Return each line below holding the string "calculated".

*** MATERIAL PROVIDED ***

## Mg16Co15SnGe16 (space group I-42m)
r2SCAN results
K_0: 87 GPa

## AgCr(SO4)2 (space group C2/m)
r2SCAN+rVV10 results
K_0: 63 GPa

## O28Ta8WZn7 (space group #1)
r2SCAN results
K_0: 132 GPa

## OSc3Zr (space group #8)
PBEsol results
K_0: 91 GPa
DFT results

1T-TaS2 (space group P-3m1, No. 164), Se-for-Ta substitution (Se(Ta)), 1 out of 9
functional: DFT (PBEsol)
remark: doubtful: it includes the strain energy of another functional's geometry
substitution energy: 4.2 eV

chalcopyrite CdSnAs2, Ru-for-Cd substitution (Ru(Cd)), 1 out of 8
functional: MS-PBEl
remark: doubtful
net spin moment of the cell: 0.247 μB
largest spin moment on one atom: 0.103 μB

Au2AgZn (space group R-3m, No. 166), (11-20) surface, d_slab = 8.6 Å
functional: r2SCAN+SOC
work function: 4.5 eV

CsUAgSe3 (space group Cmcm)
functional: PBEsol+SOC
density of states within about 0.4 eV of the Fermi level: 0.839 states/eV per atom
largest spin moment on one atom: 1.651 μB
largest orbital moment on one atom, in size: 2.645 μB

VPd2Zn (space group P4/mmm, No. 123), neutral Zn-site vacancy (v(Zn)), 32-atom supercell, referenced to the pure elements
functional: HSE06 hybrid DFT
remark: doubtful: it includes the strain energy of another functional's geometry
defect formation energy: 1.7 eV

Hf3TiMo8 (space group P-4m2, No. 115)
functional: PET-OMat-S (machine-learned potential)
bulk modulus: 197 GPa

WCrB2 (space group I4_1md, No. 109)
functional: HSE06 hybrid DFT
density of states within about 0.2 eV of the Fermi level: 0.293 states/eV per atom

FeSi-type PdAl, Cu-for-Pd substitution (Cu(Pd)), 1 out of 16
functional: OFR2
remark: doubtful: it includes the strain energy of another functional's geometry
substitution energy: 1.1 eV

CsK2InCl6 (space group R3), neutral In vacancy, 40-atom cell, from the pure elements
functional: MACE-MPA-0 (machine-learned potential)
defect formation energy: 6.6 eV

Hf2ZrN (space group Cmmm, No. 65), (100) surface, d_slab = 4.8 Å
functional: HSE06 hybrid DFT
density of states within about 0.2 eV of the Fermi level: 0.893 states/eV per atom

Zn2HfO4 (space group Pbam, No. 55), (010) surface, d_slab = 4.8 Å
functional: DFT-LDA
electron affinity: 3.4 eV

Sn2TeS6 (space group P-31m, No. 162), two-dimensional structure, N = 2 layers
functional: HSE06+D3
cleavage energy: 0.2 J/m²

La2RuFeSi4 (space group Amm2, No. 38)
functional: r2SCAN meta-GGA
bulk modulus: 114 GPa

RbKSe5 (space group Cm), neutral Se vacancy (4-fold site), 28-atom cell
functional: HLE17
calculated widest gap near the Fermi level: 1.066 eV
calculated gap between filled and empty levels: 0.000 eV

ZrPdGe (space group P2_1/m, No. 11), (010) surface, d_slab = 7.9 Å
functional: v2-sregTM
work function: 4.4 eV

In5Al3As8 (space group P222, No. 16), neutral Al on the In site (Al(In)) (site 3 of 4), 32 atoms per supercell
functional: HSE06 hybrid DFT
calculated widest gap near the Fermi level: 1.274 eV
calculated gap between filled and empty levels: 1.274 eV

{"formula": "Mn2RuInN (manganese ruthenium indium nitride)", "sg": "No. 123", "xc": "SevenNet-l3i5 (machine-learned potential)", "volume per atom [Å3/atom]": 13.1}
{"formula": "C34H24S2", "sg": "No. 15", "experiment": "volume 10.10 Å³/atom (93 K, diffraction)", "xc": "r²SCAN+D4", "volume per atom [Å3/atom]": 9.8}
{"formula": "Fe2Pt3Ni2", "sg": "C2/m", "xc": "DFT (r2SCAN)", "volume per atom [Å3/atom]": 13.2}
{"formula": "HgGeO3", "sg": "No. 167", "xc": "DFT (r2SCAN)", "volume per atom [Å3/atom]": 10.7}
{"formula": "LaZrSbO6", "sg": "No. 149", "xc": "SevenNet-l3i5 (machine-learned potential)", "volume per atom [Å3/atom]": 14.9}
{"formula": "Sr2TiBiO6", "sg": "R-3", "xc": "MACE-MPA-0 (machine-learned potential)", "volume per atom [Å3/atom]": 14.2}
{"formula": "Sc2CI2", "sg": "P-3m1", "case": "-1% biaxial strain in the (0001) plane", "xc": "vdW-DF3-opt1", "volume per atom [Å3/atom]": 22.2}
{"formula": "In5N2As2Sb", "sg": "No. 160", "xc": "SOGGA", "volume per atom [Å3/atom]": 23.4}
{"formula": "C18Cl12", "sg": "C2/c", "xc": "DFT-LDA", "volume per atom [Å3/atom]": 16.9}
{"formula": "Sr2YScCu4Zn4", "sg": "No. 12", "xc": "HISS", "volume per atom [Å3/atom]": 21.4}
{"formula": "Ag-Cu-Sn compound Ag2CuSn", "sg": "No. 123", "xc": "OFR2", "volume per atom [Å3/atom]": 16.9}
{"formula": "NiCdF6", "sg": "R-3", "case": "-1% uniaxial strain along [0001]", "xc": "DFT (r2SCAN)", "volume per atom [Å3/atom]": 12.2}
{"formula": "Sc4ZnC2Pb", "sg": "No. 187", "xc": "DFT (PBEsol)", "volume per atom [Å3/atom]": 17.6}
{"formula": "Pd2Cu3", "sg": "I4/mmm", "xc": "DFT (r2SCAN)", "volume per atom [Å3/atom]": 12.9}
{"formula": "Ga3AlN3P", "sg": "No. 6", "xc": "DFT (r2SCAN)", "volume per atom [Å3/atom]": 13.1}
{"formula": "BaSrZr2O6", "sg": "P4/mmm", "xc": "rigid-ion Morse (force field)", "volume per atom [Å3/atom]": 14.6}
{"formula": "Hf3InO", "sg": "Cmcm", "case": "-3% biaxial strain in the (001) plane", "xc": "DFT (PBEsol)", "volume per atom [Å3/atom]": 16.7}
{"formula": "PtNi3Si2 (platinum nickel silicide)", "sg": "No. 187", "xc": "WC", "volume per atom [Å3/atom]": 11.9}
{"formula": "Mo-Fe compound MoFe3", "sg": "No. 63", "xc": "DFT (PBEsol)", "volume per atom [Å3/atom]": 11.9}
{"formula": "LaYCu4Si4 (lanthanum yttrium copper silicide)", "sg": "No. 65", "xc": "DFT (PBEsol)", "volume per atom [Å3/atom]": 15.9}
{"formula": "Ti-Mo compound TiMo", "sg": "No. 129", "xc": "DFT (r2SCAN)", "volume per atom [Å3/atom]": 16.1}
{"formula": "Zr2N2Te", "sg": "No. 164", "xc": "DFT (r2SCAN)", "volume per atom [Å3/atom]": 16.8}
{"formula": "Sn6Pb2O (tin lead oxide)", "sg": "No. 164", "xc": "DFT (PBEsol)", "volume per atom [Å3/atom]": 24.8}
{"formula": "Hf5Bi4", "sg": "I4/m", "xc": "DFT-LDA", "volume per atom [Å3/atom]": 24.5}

*** End of MATERIAL PROVIDED ***

**COMPLETED EXERCISE**
calculated widest gap near the Fermi level: 1.066 eV
calculated gap between filled and empty levels: 0.000 eV
calculated widest gap near the Fermi level: 1.274 eV
calculated gap between filled and empty levels: 1.274 eV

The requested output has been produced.